7 Misconceptions About Bitcoin

Bitcoin Misconception Feature Lyn Alden | James Alexander Michie

I initially covered Bitcoin in an article in autumn 2017, and was neutral-to-mildly-bearish for the intermediate term, and took no position.

The technology was well-conceived, but I had concerns about euphoric sentiment and market dilution. I neither claimed that it had to go lower, nor viewed it bullishly, and merely stepped aside to keep watching.

However, I turned bullish on Bitcoin in April 2020 in my research service at about $6,900/BTC and went long. It had indeed underperformed many other asset classes from autumn 2017 into spring 2020, but from that point, a variety of factors turned strongly in its favor. I then wrote a public article about it in July when it was at $9,200/BTC, further elaborating on why I am bullish on Bitcoin.

That July article received a lot of press, and the CEO of MicroStrategy (MSTR), the first publicly-traded company on a major stock exchange to put part of its cash position into Bitcoin, stated that he sent that article among other key resources to his board of directors as part of his team education process. It’s written with institutional readers in mind, in other words, in addition to retail investors.

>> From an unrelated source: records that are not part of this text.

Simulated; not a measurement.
{"formula": "NiPtO4", "space_group": "Cmmm", "property": "magnetic ground state among collinear orders", "method": {"name": "r²SCAN+U (U = 2.4 eV on Ni)", "program": "dft", "known_error": "On oxides and halides with a U in our tests, it told rightly whether a magnet has a net moment or is an antiferromagnet in 158 of 184, missed measured ordered moments by 0.3 μB on average, and gave an order to 10 of 11 that really have none. Its competing phases and elements may have used one too. Put on one zero, their energies agreed within 0.13 meV per atom in nine of ten, but about one magnetic run in fifty ended in another state."}, "notes": ["The moments are spins alone, and a site's is that within a sphere whose radius is about 0.4 of its atom's shortest bond.", "A label such as O1 counts that element's sites, in the structure's order.", "The values with spin–orbit coupling rest on a further run, with no atom moved and the spins started along c. All the others leave it out.", "The magnetic orders were compared without spin–orbit coupling, which is strong on Pt, and can change which is lowest."], "caution": "Some of these results are doubtful; see the notes after them.", "structure": {"cell": {"a": 6.256, "b": 6.513, "c": 3.072}, "sites": [["Ni", "2a", 0, 0, 0], ["Pt", "2c", 0.5, 0, 0.5], ["O", "4h", 0.1961, 0, 0.5], ["O", "4i", 0, 0.3091, 0]], "relaxed_in": "r²SCAN+U (U = 2.4 eV on Ni)", "starting_structure": "a calculated one from the Open Quantum Materials Database"}, "values": {"magnetic_order": "antiferromagnetic", "kind_of_order_is_decided_in_this_method": true, "net_moment_μB_per_formula_unit": 0.0, "site_moments_μB": {"Ni": [1.42, -1.42], "Pt": [0.43, -0.43], "O1": [0.29, -0.29], "O2": [0.12, -0.12]}, "with_spin_orbit": {"sizes_of_spin_moments_μB": {"Ni": 1.43, "Pt": 0.41, "O": {"from": 0.11, "to": 0.28}}}, "without_it_on_the_same_k_points": {"sizes_of_spin_moments_μB": {"Ni": 1.42, "Pt": 0.43, "O": {"from": 0.12, "to": 0.29}}}, "list_of_orders": [{"order": "parallel spins (0.3 μB on Pt)", "energy_meV_per_magnetic_atom": 0}, {"order": "the ground state's order (spins opposed in none of the Ni–Ni pairs at 3.06 Å, all at 4.53 Å and none at 6.55 Å)", "energy_meV_per_magnetic_atom": 1.4}, {"order": "spins opposed in none of the Ni–Ni pairs at 3.06 Å, half at 4.53 Å and none at 6.55 Å", "energy_meV_per_magnetic_atom": 4.6}, {"order": "spins opposed in none of the Ni–Ni pairs at 3.06 Å, half at 4.53 Å and all at 6.55 Å", "energy_meV_per_magnetic_atom": 15.6}, {"order": "spins opposed in all of the Ni–Ni pairs at 3.06 Å, all at 4.53 Å and none at 6.55 Å (0.3 μB on Pt)", "energy_meV_per_magnetic_atom": 149}]}, "ground_state": {"method": "r²SCAN+U", "program": "dft", "energy_above_hull_meV_per_atom": 40}, "notes_on_the_results": {"notes": ["By their coarse meshes of k-points, the list's energies can be several meV off.", "Spins are parallel out to 3.07 Å, and opposed in all of the Ni–Ni pairs at 4.52 Å and in all at 5.46 Å. The spins form alternating (010) layers, 3.3 Å apart.", "This is the lowest state found from 12 collinear starts. The list's distances and energies, per Ni, are from rougher runs with fewer k-points, on the structure relaxed from parallel spins. With the two compared states relaxed and with the full k-points, this state lies 7.1 meV per Ni below parallel spins. The list leaves out further states, from +13.9 up.", "The electrons with a U may settle in several states, and this is the lowest that a search found in this cell.", "The crystal comes out as a metal with its U, which suits insulators: a U favours moments, and an order of charges or orbitals that would open a gap can be missed."]}}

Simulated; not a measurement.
{"formula": "NbFe4Ga", "space_group": "F-43m", "property": "orbital make-up of the electronic states", "method": {"name": "r²SCAN, with Löwdin's projections of the states", "program": "our DFT code", "known_error": "In our tests on 61 crystals, our DFT code and VASP agreed within 0.05 eV on a centre and 1 point on a share nine times in ten, but another choice of orbitals often changes a share by 10 to 60% of itself, and typically moves a centre by 0.1 eV, or by 0.3 for an early metal's d and 0.7 for a metal's p."}, "notes": ["Our DFT code projects the states on free atoms' orbitals, made orthogonal by Löwdin's method, and our own script averages over energy, so counts and shares are approximate.", "A shell's centre is the mean energy of the middle 80% of its filled states, over all its element's atoms, and its marks are the means around their 10% and 90% points. Its count includes its share of the bonds, so a formally empty shell has one too.", "Energies are from the Fermi level, and states are counted down to −12 eV, or −17 for Nb 4d, Ga 4s and Ga 4p. A shell may have gaps between its marks, so its centre is a mean and needn't be a level. Weight in a distant band can pull a mark far out, and the centre too.", "Densities of states are of both spins, and are converged to about 5%, except beside narrow peaks and in dips. Those at the Fermi level are averaged over about 0.1 eV, so beside a steep edge they take in its tail.", "The rest of the states lies in shells that aren't named, such as most elements' outer s, or in no orbital, as between the atoms. Most metals' empty p shells aren't projected on, so their neighbours' counts and shares take in part of that weight.", "The remaining notes are on the crystal's structure and ground state.", "r²SCAN puts the magnetic metals Cr, Fe and Co too low in energy beside many of their compounds, so one that has been made can seem unstable, most of all where that element is among its competing phases.", "r²SCAN can give a metal moments that are too large, or that the real one lacks, and can choose the wrong order."], "structure": {"cell": {"a": 6.795}, "sites": [["Nb", "4a", 0, 0, 0], ["Fe", "16e", 0.6245, 0.6245, 0.6245], ["Ga", "4c", 0.25, 0.25, 0.25]], "relaxed_in": "r²SCAN", "starting_structure": "a calculated one from the Alexandria database"}, "values": {"filled_shells": {"Nb 4d": {"electrons_per_atom": 4.4, "centre_eV": -2.74, "lower_mark_eV": -5.3, "upper_mark_eV": -0.8}, "Fe 3d": {"electrons_per_atom": 6.8, "centre_eV": -2.58, "lower_mark_eV": -4.5, "upper_mark_eV": -0.8}, "Ga 4s": {"electrons_per_atom": 1.2, "centre_eV": -7.52, "lower_mark_eV": -9.0, "upper_mark_eV": -3.1}, "Ga 4p": {"electrons_per_atom": 2.7, "centre_eV": -3.74, "lower_mark_eV": -6.1, "upper_mark_eV": -1.0}}, "states_at_the_fermi_level_per_eV_per_atom": 0.44, "mean_states_per_eV_per_atom_in_ranges_from_the_fermi_level": {"−1.5 to 0 eV": 0.9, "−0.3 to 0 eV": 0.48, "0 to 0.3 eV": 0.69, "0 to 1.5 eV": 0.75}, "shares_at_the_fermi_level_percent": {"Fe 3d": 61, "Nb 4d": 16, "Ga 4p": 10, "Ga 4s": 1, "the rest": 12}, "states_at_the_fermi_level_per_eV_per_atom_of_its_element": {"Nb 4d": 0.41, "Fe 3d": 0.41, "Ga 4s": 0.028, "Ga 4p": 0.26}}, "ground_state": {"method": "r²SCAN", "program": "our DFT code", "energy_above_hull_meV_per_atom": 98, "magnetic_order": "ferrimagnetic"}, "notes_on_the_results": {"notes": ["Within 1.5 eV of the Fermi level the density of states, per eV and atom and averaged over about 0.1 eV, is highest (1.78) at the lower end of that range. Within 1.5 eV of the Fermi level it is lowest (0.33) at +0.60 eV."]}, "run_times": {"this_property": ["Our DFT code, r²SCAN single point with density of states (6 atoms, 9×9×9 k-mesh, 17×17×17 k-mesh for the density of states, spin-polarised): 54 s on 4 vCPUs (AMD EPYC)."]}}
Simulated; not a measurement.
{"formula": "LiIn(CO3)2", "space_group": "R-3", "property": "refractive index and optical absorption", "method": {"name": "r²SCAN by independent particles, moved to HSE06's gap, without excitons, local fields, phonons or spin–orbit coupling", "program": "dft", "known_error": "In our tests on 54 crystals with direct gaps over 1.2 eV, it missed the refractive index measured below the gap by 3% on average, while Abbe numbers were about a quarter too high, and absorption near the edge was often only half the measured."}, "notes": ["Local fields, which are strong in a molecule or a molecular ion, would lower the index most along its bonds, and can halve the birefringence, though they hardly changed a carbonate's.", "The remaining notes are on the crystal's structure and ground state.", "The gap in r²SCAN is typically 20 to 30% too narrow, by our tests."], "structure": {"cell": {"a": 4.738, "c": 15.308}, "sites": [["Li", "3a", 0, 0, 0], ["In", "3b", 0, 0, 0.5], ["C", "6c", 0, 0, 0.2487], ["O", "18f", 0.0072, 0.2747, 0.7511]], "relaxed_in": "r²SCAN", "starting_structure": "a guess, made by putting other elements into another crystal's structure, and relaxing or resizing it with learned potentials"}, "values": {"refractive_index_at_long_wavelengths": 1.72, "electronic_permittivity": 2.95, "refractive_index_at_589_nm": 1.74, "refractive_index_at_589_nm_by_polarisation": {"across c": 1.81, "along c": 1.59}, "birefringence_at_long_wavelengths": 0.21, "birefringence_at_589_nm": 0.221, "abbe_number": 55, "onset_of_direct_absorption_at_1_per_μm_eV": 6.24, "onset_above_band_gap_eV": 0.83, "onset_of_direct_absorption_at_10_per_μm_eV": 6.53, "direct_absorption_at_589_nm_per_μm": 0, "efficiency_of_an_ideal_solar_cell_0.5_μm_thick_by_direct_absorption_percent": 0.0}, "ground_state": {"method": "r²SCAN", "program": "dft", "energy_above_hull_meV_per_atom": 0, "magnetic_order": "none"}, "notes_on_the_results": {"notes": ["Every transition is moved up by 1.19 eV, which makes the least direct gap 6.24 eV, as in HSE06. The band gap in HSE06 is 5.41 eV, and without phonons nothing is absorbed between the two.", "The transition across r²SCAN's least direct gap, at Γ, is allowed: its Kane energy 2|p|²/m is 1.80 eV, as a mean over polarisations (2.7 across c and 0.00 along c). That is summed over the 2 transitions within about 0.03 eV of the lowest.", "Some polarisation reaches 1 per μm at 6.24 eV, and at 6.46 eV all of them do, a spread of 0.22 eV. By axis, it is first reached at 6.24 eV across c and 6.46 eV along c.", "Up to 13 eV, the mean ε₂, smoothed by 0.1 eV, has peaks of 2.4 at 7.2 eV, 4.2 at 9.1 eV and 2.3 at 12.1 eV.", "The onsets share the error of HSE06's gap. In our tests on crystals other than halides to which it gave 4 to 6 eV, HSE06 missed 14 measured band gaps by 0.4 eV on average, nearly always too narrow, and 28 edges of absorption by as much, either way."]}, "run_times": {"this_property": ["HSE06 single point with band energies (10 atoms, 4×4×4 k-mesh, bands at 2 k-points): 12 s on 16 vCPUs (Intel Xeon).", "r²SCAN single point with independent-particle optics (10 atoms, 196 k-points, 55 bands, k·p interpolation between the k-points): 17 s on 4 vCPUs (Intel Xeon).", "r²SCAN single point with independent-particle optics (10 atoms, 196 k-points, 1 k-point for the optics, 18 empty bands): 5 s on 4 vCPUs (Intel Xeon).", "Together these used 4.7 vCPU-minutes."]}}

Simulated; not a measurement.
{"formula": "Ni7GaP2", "space_group": "I4/mmm", "property": "electric field gradients and quadrupole couplings", "method": {"name": "r²SCAN", "program": "our DFT code", "known_error": "In our tests on 74 crystals, 83 quadrupole couplings of various elements lay typically 10% from the measured ones, and within 25% four times in five, though small ones can be far off."}, "notes": ["The gradients are for atoms at rest. Vzz is the tensor's principal value of largest size. A coupling is the size of eQVzz/h, for the isotope's tabulated quadrupole moment Q (Stone, IAEA, INDC(NDS)-0833, 2021). A site's number counts its element's sites in the structure's order."], "caution": "Some of these results are doubtful; see the notes after them.", "values": {"sites": {"Ni1": {"Vzz_1e21_V_per_m2": -1.65, "asymmetry": 0.0, "isotope": "61Ni", "quadrupole_coupling_size_MHz": 6.47, "highest_NQR_line_MHz": 3.24}, "Ni2": {"Vzz_1e21_V_per_m2": -0.23, "asymmetry": 0.0, "isotope": "61Ni", "quadrupole_coupling_size_MHz": 0.905, "highest_NQR_line_MHz": 0.452}, "Ni3": {"Vzz_1e21_V_per_m2": -0.35, "asymmetry": 0.84, "isotope": "61Ni", "quadrupole_coupling_size_MHz": 1.38, "highest_NQR_line_MHz": 0.769}, "Ga": {"Vzz_1e21_V_per_m2": -1.36, "asymmetry": 0.0, "Vzz_axis": "along c", "isotope": "69Ga", "quadrupole_coupling_size_MHz": 5.61, "highest_NQR_line_MHz": 2.8}, "P": {"Vzz_1e21_V_per_m2": 0.67, "asymmetry": 0.0}}}, "structure": {"cell": {"a": 3.606, "c": 17.544}, "sites": [["Ni", "2a", 0, 0, 0], ["Ni", "4d", 0, 0.5, 0.25], ["Ni", "8g", 0, 0.5, 0.1007], ["Ga", "2b", 0, 0, 0.5], ["P", "4e", 0, 0, 0.172]], "relaxed_in": "r²SCAN", "starting_structure": "a guess, made by putting other elements into another crystal's structure, and relaxing or resizing it with learned potentials"}, "ground_state": {"method": "r²SCAN", "program": "our DFT code", "energy_above_hull_meV_per_atom": 8, "magnetic_order": "none"}, "notes_on_the_results": {"notes": ["By Löwdin's projections, Ga's p orbital along the axis of Vzz holds 0.96 electrons, and the two across it 0.88 each on average. These counts move charge from anions to cations, so they compare only between sites with like neighbours, and to about 0.03 electron. In our tests an imbalance of under 0.2 electron followed the gradient poorly.", "The gradient at Ni1, Ni2 and Ni3 is less sure than the known error says. In our repeats of gradients over 0.3 × 10²¹ V/m² that passed our other checks, our DFT code's and VASP's sizes differed by over a quarter at 17 of 48 sites of Ni and 12 of 44 of Ir, against 4% of all others.", "At Ni1, Ni2, Ni3 and P, a coarser mesh of k-points may change the gradient by up to a quarter, or by 0.04 × 10²¹ V/m² where it is small.", "Where the asymmetry is near 1, Vzz's sign and axis say little."]}, "run_times": {"this_property": ["Our DFT code, r²SCAN single point with electric field gradients, 2 runs (10 atoms): 13 s (1,944 k-points) and 23 s (3,456 k-points) on 16 vCPUs (AMD EPYC).", "Our DFT code, r²SCAN single point (10 atoms, 800 k-points): 31 s on 4 vCPUs (AMD EPYC).", "Together these used 12 vCPU-minutes."]}}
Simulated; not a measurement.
{"formula": "Li(O2)4", "space_group": "R-3m", "property": "magnetic moments under pressure", "method": {"name": "r²SCAN, from cells of slightly less and more volume with the shape and atoms relaxed, at 0 K", "program": "dft", "known_error": "In our tests of r²SCAN on three strongly magnetic metals, the net moment's fall with pressure was within 12% of the measured one in two of them, but three times too small in YFe₂, and in 29 crystals whose d ln m/d ln V was 1 or more, another meta-GGA found no magnetic order in half, and typically differed by a factor of two in the rest."}, "notes": ["The remaining notes are on the crystal's structure and ground state.", "r²SCAN can give a metal moments that are too large, or that the real one lacks, and can choose the wrong order."], "caution": "The crystal's structure or ground state is in some doubt; see the notes after the results.", "values": {"log_moment_slope_with_log_volume": 0.18, "hydrostatic_bulk_modulus_GPa": 19.0}, "structure": {"cell": {"a": 5.764, "c": 11.387}, "sites": [["Li", "3a", 0, 0, 0], ["O", "6c", 0, 0, 0.4472], ["O", "18h", 0.1661, 0.8339, 0.7789]], "relaxed_in": "r²SCAN", "starting_structure": "a calculated one from the Alexandria database"}, "ground_state": {"method": "r²SCAN", "program": "dft", "energy_above_hull_meV_per_atom": 56, "magnetic_order": "ferrimagnetic", "kind_of_order_is_decided_in_this_method": false}, "notes_on_the_results": {"notes": ["With 2% less and more volume (steps of 0.02 in ln V), and the shape and atoms relaxed, in the same magnetic order, the pressure changes by +0.41 and −0.35 GPa, which is a bulk modulus of 19.0 GPa. Each 1% of volume changes a by 0.39% and c by 0.22%.", "The integral of the spin density's size, which is 0.77 μB per atom, changes by −0.37% when squeezed and by +0.34% when stretched, so d ln m/d ln V is 0.18. The net moment doesn't change.", "The remaining notes are on the crystal's structure and ground state.", "The crystal's relaxation began in space group P1 with 9 atoms in the primitive cell, and ended within 0.03 Å of the higher symmetry of space group R-3m.", "The magnetic order is undecided, since the lowest states are too close to rank with confidence.", "The crystal's O₂ or O₃ groups have unpaired electrons, which r²SCAN spreads into a band. The superoxides of K, Rb and Cs are really insulators (Kováčik et al., 2012, arXiv:1206.1423), and this crystal may well be one too."]}, "run_times": {"this_property": ["r²SCAN relaxation in a fixed cell, 11 runs (9 atoms, 392 k-points, spin-polarised): from 18 s (1 step) to 43 s (4 steps) on 16 vCPUs, summing to 5.7 min."]}}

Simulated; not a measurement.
{"formula": "Hf2TiCu4Si4", "space_group": "Immm", "property": "electric field gradients and quadrupole couplings", "method": {"name": "r²SCAN", "program": "dft", "known_error": "In our tests on 74 crystals, 83 quadrupole couplings of various elements lay typically 10% from the measured ones, and within 25% four times in five, though small ones can be far off."}, "notes": ["The gradients are for atoms at rest. Vzz is the tensor's principal value of largest size. A coupling is the size of eQVzz/h, for the isotope's tabulated quadrupole moment Q (Stone, IAEA, INDC(NDS)-0833, 2021). A site's number counts its element's sites in the structure's order.", "Spin–orbit coupling is left out, which can move the gradients at and beside Hf. In our tests it moved some heavy elements' by next to nothing, and Bi's in Bi₂Se₃ by over half."], "caution": "Some of these results are doubtful; see the notes after them.", "structure": {"cell": {"a": 3.892, "b": 6.258, "c": 12.853}, "sites": [["Hf", "4i", 0, 0, 0.3763], ["Ti", "2b", 0, 0.5, 0.5], ["Cu", "8l", 0, 0.1947, 0.1714], ["Si", "4g", 0, 0.3022, 0], ["Si", "4j", 0.5, 0, 0.2118]], "relaxed_in": "r²SCAN", "starting_structure": "a calculated one from the Open Quantum Materials Database"}, "values": {"sites": {"Hf": {"Vzz_1e21_V_per_m2": 6.88, "asymmetry": 0.68, "isotope": "177Hf", "quadrupole_coupling_size_MHz": 561, "highest_NQR_line_MHz": 114}, "Ti": {"Vzz_1e21_V_per_m2": -1.56, "asymmetry": 0.97, "isotope": "49Ti", "quadrupole_coupling_size_MHz": 9.34, "highest_NQR_line_MHz": 1.8}, "Cu": {"Vzz_1e21_V_per_m2": -2.34, "asymmetry": 0.37, "Vzz_axis": "at 58° to its shortest bond (to Si)", "isotope": "63Cu", "quadrupole_coupling_size_MHz": 12.5, "highest_NQR_line_MHz": 6.36}, "Si1": {"Vzz_1e21_V_per_m2": 2.09, "asymmetry": 0.25}, "Si2": {"Vzz_1e21_V_per_m2": 2.59, "asymmetry": 0.25}}}, "ground_state": {"method": "r²SCAN", "program": "dft", "energy_above_hull_meV_per_atom": 23, "magnetic_order": "none"}, "notes_on_the_results": {"notes": ["By Löwdin's projections, Cu's d orbitals hold 9.67 electrons, and dxy + dx²−y² − (dxz + dyz)/2 − dz² is +0.02, with z along the axis of Vzz. These counts move charge from anions to cations, so they compare only between sites with like neighbours, and to about 0.03 electron. A positive imbalance makes Vzz more positive, but uneven p orbitals, which aren't counted, often outweigh it.", "At Hf, Ti, Si1 and Si2, a coarser mesh of k-points may change the gradient by up to a quarter, or by 0.04 × 10²¹ V/m² where it is small.", "Where the asymmetry is near 1, Vzz's sign and axis say little."]}, "run_times": {"this_property": ["r²SCAN single point with electric field gradients, 2 runs (11 atoms): 11 s (648 k-points) and 18 s (1,280 k-points) on 16 vCPUs (AMD EPYC).", "r²SCAN single point (11 atoms, 648 k-points): 17 s on 16 vCPUs (AMD EPYC).", "Together these used 12 vCPU-minutes."]}}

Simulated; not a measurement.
{"formula": "CaB8O11(OH)4", "space_group": "P2_1", "property": "band gap under pressure", "method": {"name": "r²SCAN, from cells of slightly less and more volume with the shape and atoms relaxed, at 0 K", "program": "dft", "known_error": "In our tests of r²SCAN on nine mostly stiff crystals without moments, the gap's dE/d ln V was on average 1.0 eV from the measured one and its dE/dP 7 meV per GPa, though a soft crystal's error per GPa can be many times that."}, "notes": ["The remaining notes are on the crystal's structure and ground state.", "The gap in r²SCAN is typically 20 to 30% too narrow, by our tests."], "caution": "Some of these results are doubtful; see the notes after them.", "structure": {"cell": {"a": 7.446, "b": 8.321, "c": 9.778, "beta": 108.06}, "sites": [["Ca", "2a", 0.0987, 0.0011, 0.2777], ["H", "2a", 0.3272, 0.5241, 0.906], ["H", "2a", 0.373, 0.5293, 0.1782], ["H", "2a", 0.3645, 0.05, 0.5692], ["H", "2a", 0.3643, 0.0136, 0.1026], ["B", "2a", 0.013, 0.3329, 0.4869], ["B", "2a", 0.0375, 0.3428, 0.0193], ["B", "2a", 0.0816, 0.0925, 0.9029], ["B", "2a", 0.0872, 0.0922, 0.6428], ["B", "2a", 0.1267, 0.3785, 0.2822], ["B", "2a", 0.3848, 0.0825, 0.8492], ["B", "2a", 0.4053, 0.4802, 0.7308], ["B", "2a", 0.4159, 0.4716, 0.48], ["O", "2a", -0.0003, 0.2479, 0.6024], ["O", "2a", 0.0162, 0.2567, 0.8971], ["O", "2a", 0.0103, 0.0193, 0.7549], ["O", "2a", 0.0195, 0.9992, 0.0044], ["O", "2a", 0.0531, 0.9866, 0.5204], ["O", "2a", 0.0752, 0.2705, 0.3804], ["O", "2a", 0.1096, 0.2828, 0.1547], ["O", "2a", 0.2746, 0.5097, 0.8017], ["O", "2a", 0.2892, 0.0858, 0.9473], ["O", "2a", 0.2938, 0.106, 0.7069], ["O", "2a", 0.3175, 0.443, 0.3399], ["O", "2a", 0.3328, 0.4523, 0.5862], ["O", "2a", 0.4008, 0.0239, 0.4827], ["O", "2a", 0.4039, 0.9769, 0.2048], ["O", "2a", 0.4248, 0.5527, 0.1001]], "relaxed_in": "r²SCAN", "starting_structure": "a measured one from the Crystallography Open Database"}, "values": {"gap_slope_with_pressure_meV_per_GPa": null, "gap_slope_with_log_volume_eV": null, "least_direct_gap_slope_with_log_volume_eV": null, "hydrostatic_bulk_modulus_GPa": null}, "ground_state": {"method": "r²SCAN", "program": "dft", "energy_above_hull_meV_per_atom": 0, "band_gap_eV": 6.1, "magnetic_order": "none"}, "notes_on_the_results": {"notes": ["Under pressure the structure rearranges, with atoms moving by up to 0.16 Å, so the numbers that follow may be far off, and don't count as results. With 2% less and more volume (steps of 0.02 in ln V), and the shape and atoms relaxed, the pressure changes by +0.52 and −0.73 GPa, which is a bulk modulus of 31.2 GPa. Each 1% of volume changes a by 0.45%, b by 0.48% and c by 0.05%, and the angles too. The r²SCAN gap changes by +30 meV when squeezed and by −19 meV when stretched. Those make no single slope. The squeezed side alone gives a dE/d ln V of −1.51 eV and the stretched side −0.94, and neither counts as a result. The least direct gap changes by +30 meV when squeezed and by −19 meV when stretched. Those make no single slope. The squeezed side alone gives a dE/d ln V of −1.51 eV and the stretched side −0.94, and neither counts as a result."]}, "run_times": {"this_property": ["r²SCAN relaxation in a fixed cell, 9 runs (56 atoms, 72 k-points): from 94 s (3 steps) to 3.4 min (8 steps) on 16 vCPUs (Intel Xeon), summing to 23 min.", "r²SCAN single point with band energies, 3 runs (56 atoms, 3×3×3 k-mesh): from 58 s (bands at 42 k-points) to 88 s (bands at 47 k-points) on 16 vCPUs (Intel Xeon), summing to 3.5 min.", "Together these used 7.2 vCPU-hours."]}}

With a price tag of over $15,000/BTC today, Bitcoin is up over 120% from the initial price at my April pivot point, and is up over 60% from July, but I continue to be bullish through 2021. From there, I would expect a period of correction and consolidation, and I’ll re-assess its forward prospects from that point.

Naturally, I’ve received many emails about Bitcoin over this summer and autumn. I’ve answered several of them via email, but figured I would summarize the most popular ones into a quick article on the subject. These are common misconceptions, risks, or questions. All of which make sense to ask, so I do my best here to address them as I see it.

If you haven’t read it, I’d recommend reading my July Bitcoin article first.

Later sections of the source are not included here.